Check these statements against the discussion of the word "meh" below: (a) the person who looked up the meaning of the word has often heard it spoken; (b) someone began to hear the word in the military; (c) the person who might say the word about food uses it every day. For each one, please answer yes if it agrees with the discussion or no if it does not, and quote the exact words that decide it.

**TEXT SECTION:**
•••

So today I looked up the meaning of the word "meh". Interesting that I have "Never" heard that word spoken, never once. But just a couple years ago noticed the word "written".

Do you use this word....in regular daily communication....???
 
Sometimes you are hilarious, @Sourdough
“Meh” to me means, I’ve got no response, or I’m so so on the issue, or don’t feel strongly about it.
Or if there’s the quality of a food in question and I don’t think it’s so great I might say meh, if asked.
How long? I have no recollection. It is not a word I use every day. Within the last ten years I noticed it but maybe less.
 
Yes, but it wasn’t used growing up in the south. I began to hear it in the military, big city guys from the northeast used it. I know I’ve heard it on tv/movies since. It’s a fairly common expression now. Along with several dozen synonyms..

so-so
average
ordinary
fair
middling
mediocre
passable
common
unexceptional
adequate
tolerable
unremarkable
moderate
indifferent
everyday
vanilla
undistinguished
workaday
prosaic
medium
pedestrian
uninspired
unexciting
okay
fairish
respectable
lacklustreUK
lacklusterUS
forgettable
inferior
amateur
amateurish
O.K.
enough
run-of-the-mill
bog-standard
middle-of-the-road
fair-to-middling
all right
plain vanilla
second-rate
half-pie
not bad
run-of-the-mine
no great shakes
run-of-mine
second-class
nothing to write home about
not up to much
not so hot
fair to middling
not very good
 
"The Simpsons"

•••

**INFORMATION PROVIDED:**
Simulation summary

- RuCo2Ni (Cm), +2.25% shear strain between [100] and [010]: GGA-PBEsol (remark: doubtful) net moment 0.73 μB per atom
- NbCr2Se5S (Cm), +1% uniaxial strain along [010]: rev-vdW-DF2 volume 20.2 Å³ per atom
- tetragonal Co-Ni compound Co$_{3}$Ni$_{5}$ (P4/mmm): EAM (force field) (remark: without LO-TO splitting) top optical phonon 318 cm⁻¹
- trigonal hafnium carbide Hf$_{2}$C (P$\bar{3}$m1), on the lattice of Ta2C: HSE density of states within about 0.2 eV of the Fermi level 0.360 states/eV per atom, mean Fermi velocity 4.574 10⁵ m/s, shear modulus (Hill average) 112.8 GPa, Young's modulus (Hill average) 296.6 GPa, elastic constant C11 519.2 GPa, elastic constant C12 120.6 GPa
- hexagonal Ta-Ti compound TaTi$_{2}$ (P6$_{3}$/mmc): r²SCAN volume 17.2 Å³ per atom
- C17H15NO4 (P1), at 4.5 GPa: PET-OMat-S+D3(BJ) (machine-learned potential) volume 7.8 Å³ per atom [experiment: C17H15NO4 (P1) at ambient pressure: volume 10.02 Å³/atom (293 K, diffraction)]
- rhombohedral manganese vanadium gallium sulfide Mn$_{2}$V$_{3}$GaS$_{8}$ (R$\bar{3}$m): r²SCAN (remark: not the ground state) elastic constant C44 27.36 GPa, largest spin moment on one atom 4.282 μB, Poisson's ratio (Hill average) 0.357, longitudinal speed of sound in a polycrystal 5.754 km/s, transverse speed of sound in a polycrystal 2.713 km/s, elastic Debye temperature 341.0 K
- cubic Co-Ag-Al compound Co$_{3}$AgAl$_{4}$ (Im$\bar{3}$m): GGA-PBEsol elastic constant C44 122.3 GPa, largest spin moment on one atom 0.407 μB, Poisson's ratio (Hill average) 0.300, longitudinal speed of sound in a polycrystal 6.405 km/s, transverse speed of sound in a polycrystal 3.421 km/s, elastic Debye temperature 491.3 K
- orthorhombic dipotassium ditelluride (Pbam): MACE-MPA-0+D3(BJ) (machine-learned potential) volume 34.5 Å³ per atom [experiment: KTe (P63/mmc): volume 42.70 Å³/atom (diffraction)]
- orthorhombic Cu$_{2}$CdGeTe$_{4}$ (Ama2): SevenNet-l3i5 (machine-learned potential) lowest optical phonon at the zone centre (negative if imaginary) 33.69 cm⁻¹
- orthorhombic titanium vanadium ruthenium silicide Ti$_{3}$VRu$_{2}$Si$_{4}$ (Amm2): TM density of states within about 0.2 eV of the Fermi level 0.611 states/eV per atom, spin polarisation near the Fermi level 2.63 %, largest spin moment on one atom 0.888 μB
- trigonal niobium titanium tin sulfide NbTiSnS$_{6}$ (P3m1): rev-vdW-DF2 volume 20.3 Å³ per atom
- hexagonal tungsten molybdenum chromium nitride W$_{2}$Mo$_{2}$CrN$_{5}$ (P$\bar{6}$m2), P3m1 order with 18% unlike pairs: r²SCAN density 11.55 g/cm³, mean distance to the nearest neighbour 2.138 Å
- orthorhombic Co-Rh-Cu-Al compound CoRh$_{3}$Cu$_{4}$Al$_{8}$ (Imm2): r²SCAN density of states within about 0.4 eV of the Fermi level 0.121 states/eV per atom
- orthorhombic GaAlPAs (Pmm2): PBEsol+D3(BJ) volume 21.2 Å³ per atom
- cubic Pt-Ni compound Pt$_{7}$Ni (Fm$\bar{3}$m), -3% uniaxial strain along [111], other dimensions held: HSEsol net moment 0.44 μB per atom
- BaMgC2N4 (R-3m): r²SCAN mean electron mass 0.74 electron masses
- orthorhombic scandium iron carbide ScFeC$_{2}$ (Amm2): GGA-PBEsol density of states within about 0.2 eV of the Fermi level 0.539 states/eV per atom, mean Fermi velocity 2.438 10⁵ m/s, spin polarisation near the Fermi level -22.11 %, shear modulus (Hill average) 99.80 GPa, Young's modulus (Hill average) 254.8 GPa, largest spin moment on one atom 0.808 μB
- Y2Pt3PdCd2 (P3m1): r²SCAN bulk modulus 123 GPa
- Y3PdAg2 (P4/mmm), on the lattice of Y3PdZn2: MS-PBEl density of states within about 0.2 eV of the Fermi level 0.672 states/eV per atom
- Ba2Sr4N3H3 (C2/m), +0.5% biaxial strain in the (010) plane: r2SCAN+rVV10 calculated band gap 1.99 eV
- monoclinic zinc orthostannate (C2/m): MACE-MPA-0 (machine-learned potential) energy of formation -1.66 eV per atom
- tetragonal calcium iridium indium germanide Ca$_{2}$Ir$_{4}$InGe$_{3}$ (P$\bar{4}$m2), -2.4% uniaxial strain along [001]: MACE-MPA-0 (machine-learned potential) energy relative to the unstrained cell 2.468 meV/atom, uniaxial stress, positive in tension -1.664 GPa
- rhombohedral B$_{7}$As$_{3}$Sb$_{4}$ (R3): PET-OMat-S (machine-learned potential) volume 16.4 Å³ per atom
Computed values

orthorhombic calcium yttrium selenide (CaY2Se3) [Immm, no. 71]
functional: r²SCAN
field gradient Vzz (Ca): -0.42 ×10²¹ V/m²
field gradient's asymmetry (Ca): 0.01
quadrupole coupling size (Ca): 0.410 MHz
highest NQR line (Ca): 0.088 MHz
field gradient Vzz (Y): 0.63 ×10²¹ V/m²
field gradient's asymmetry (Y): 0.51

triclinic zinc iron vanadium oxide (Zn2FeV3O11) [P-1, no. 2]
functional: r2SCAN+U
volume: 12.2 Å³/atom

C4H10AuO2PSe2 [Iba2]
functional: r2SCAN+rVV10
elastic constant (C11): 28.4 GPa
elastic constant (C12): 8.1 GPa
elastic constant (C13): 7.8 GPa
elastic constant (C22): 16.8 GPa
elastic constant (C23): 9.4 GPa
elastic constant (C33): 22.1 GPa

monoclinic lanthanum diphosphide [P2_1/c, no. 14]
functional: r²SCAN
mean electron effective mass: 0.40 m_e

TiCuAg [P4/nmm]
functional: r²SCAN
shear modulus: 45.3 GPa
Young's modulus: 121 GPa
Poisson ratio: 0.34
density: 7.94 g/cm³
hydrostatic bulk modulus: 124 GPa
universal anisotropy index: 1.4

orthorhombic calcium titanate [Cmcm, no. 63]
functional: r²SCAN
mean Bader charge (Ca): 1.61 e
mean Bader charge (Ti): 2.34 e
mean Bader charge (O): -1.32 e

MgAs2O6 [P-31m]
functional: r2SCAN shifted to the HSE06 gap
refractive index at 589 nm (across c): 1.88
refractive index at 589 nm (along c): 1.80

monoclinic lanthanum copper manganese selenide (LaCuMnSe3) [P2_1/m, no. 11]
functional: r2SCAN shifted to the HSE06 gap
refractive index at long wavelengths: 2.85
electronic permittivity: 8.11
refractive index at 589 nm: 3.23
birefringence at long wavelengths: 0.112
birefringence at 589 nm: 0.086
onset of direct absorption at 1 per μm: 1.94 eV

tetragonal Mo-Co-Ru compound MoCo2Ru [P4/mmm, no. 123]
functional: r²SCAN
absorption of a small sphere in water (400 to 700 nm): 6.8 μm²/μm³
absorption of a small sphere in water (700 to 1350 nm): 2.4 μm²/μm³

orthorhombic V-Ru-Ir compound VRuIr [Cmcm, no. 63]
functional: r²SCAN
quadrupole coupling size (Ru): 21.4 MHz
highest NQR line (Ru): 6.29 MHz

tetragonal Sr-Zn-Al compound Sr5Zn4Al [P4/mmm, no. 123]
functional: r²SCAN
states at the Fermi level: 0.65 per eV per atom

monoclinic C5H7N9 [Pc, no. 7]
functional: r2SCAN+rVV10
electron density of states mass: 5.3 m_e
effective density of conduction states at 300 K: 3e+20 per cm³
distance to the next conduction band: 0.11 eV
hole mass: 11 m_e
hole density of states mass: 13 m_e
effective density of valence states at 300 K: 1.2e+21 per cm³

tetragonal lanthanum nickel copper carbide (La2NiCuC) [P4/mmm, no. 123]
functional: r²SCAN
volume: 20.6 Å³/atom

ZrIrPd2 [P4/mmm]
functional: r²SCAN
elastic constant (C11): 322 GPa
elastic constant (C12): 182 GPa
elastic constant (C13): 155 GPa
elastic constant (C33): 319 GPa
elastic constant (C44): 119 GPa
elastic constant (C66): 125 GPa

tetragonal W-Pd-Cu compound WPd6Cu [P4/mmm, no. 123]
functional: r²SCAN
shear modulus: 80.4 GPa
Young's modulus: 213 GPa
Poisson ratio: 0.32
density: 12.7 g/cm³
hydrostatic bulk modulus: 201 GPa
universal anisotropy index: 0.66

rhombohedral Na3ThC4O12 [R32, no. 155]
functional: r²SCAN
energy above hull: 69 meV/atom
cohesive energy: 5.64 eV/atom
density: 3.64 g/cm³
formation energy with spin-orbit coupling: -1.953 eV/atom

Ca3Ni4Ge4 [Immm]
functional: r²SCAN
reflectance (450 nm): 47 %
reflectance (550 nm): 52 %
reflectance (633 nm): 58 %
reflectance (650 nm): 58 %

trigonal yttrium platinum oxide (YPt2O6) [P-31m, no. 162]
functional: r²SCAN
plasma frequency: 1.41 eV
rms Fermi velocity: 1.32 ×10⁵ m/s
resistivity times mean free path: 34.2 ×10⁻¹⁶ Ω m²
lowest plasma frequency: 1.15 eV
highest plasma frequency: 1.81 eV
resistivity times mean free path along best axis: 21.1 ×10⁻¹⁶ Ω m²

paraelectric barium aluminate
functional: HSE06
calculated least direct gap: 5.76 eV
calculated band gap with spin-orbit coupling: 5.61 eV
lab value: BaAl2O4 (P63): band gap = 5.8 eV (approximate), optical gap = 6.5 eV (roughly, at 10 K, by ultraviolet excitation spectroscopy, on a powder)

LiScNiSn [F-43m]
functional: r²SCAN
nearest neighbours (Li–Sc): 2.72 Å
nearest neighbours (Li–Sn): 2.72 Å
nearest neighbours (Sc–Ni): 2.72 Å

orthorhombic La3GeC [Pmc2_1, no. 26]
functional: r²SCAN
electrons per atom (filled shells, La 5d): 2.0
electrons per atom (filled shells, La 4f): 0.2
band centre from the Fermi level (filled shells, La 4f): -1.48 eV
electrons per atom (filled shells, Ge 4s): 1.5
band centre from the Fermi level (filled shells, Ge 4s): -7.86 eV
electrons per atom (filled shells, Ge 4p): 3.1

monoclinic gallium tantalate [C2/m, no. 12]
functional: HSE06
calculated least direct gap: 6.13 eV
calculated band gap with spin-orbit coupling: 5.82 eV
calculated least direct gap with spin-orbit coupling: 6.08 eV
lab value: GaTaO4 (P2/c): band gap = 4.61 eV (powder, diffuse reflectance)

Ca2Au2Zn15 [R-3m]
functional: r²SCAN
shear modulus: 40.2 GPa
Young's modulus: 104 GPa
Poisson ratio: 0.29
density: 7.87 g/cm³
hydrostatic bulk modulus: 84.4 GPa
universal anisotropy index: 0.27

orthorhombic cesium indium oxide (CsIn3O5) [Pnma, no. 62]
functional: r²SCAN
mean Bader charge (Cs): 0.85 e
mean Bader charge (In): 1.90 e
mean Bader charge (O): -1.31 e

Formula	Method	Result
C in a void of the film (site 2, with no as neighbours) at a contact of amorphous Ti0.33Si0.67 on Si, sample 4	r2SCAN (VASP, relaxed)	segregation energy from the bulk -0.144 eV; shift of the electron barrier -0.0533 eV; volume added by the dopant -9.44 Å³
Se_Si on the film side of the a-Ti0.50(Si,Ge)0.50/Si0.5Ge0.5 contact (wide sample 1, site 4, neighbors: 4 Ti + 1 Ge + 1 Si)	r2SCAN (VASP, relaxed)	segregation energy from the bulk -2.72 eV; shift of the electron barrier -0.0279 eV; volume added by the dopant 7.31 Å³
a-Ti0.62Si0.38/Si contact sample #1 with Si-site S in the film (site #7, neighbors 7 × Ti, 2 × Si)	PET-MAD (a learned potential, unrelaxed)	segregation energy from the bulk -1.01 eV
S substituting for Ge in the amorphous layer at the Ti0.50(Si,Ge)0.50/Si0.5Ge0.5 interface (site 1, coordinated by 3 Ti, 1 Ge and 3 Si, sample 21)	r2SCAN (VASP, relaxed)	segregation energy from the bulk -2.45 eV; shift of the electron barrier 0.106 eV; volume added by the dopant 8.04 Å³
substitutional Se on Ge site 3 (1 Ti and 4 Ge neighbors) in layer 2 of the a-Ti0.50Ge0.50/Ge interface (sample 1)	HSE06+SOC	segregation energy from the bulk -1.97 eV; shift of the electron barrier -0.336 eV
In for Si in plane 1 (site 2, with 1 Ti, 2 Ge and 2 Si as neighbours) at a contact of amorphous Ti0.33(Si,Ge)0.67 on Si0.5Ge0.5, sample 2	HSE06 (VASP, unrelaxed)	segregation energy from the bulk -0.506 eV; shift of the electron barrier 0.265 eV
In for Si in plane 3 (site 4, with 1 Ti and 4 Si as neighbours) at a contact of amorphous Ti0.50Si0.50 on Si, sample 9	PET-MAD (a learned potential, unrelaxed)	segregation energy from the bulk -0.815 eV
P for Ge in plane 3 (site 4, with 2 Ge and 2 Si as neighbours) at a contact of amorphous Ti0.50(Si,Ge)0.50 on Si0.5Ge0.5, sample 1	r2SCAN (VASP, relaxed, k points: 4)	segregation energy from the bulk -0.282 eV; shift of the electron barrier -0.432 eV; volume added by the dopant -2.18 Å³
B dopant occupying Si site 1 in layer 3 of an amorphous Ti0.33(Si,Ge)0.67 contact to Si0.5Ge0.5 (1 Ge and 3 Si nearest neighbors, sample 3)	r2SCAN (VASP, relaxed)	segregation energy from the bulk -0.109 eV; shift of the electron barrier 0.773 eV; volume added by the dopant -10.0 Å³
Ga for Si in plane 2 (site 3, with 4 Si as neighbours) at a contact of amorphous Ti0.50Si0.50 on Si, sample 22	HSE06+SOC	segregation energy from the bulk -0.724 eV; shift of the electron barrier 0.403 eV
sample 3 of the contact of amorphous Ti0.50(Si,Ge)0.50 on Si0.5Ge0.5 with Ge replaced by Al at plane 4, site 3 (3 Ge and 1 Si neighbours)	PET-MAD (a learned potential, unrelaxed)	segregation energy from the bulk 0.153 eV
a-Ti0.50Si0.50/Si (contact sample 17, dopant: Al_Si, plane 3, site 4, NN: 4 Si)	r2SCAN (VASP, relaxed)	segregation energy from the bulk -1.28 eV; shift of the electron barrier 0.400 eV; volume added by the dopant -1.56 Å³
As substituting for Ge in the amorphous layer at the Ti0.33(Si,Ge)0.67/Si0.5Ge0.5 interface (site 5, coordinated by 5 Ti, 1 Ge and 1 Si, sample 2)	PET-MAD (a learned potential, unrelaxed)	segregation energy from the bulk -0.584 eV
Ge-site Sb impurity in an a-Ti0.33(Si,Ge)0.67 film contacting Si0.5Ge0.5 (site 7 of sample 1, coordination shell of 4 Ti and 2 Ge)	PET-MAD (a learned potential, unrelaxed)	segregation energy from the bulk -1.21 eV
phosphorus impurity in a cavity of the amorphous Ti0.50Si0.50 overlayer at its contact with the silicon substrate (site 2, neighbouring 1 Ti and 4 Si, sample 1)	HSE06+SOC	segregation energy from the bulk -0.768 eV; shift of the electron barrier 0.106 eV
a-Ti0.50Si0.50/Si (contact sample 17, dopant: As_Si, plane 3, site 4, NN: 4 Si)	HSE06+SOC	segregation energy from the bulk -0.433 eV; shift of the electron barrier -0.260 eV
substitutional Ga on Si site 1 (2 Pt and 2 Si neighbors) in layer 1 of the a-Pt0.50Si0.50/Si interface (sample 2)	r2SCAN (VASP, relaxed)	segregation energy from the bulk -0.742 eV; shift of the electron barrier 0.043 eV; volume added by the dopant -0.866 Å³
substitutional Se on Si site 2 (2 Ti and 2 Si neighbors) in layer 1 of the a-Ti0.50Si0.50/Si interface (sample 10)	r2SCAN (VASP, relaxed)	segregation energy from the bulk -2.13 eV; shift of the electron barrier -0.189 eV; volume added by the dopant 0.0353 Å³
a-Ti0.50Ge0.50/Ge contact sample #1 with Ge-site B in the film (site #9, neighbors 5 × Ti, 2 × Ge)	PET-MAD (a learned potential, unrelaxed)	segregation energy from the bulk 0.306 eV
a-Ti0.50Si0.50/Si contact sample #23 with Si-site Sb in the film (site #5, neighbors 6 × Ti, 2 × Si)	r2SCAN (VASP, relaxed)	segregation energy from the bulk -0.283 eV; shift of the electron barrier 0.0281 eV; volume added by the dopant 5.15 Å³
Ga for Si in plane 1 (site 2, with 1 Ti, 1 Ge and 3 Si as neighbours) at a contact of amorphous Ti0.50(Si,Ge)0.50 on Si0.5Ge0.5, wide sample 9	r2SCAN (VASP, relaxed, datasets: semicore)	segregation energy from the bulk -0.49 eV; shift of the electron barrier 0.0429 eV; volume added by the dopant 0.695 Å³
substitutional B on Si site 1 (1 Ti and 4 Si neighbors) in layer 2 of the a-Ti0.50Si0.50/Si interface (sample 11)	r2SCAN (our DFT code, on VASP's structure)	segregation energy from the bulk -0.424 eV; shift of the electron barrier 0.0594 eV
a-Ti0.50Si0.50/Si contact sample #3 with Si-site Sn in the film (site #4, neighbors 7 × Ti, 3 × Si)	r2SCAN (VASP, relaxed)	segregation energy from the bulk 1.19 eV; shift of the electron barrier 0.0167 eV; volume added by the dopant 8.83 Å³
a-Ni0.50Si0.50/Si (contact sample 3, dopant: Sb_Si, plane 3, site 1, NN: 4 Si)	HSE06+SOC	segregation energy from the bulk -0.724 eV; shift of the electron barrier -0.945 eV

•••

**ANSWER SPACE:**
(a) No: "I have "Never" heard that word spoken, never once."
(b) Yes: "I began to hear it in the military"
(c) No: "It is not a word I use every day."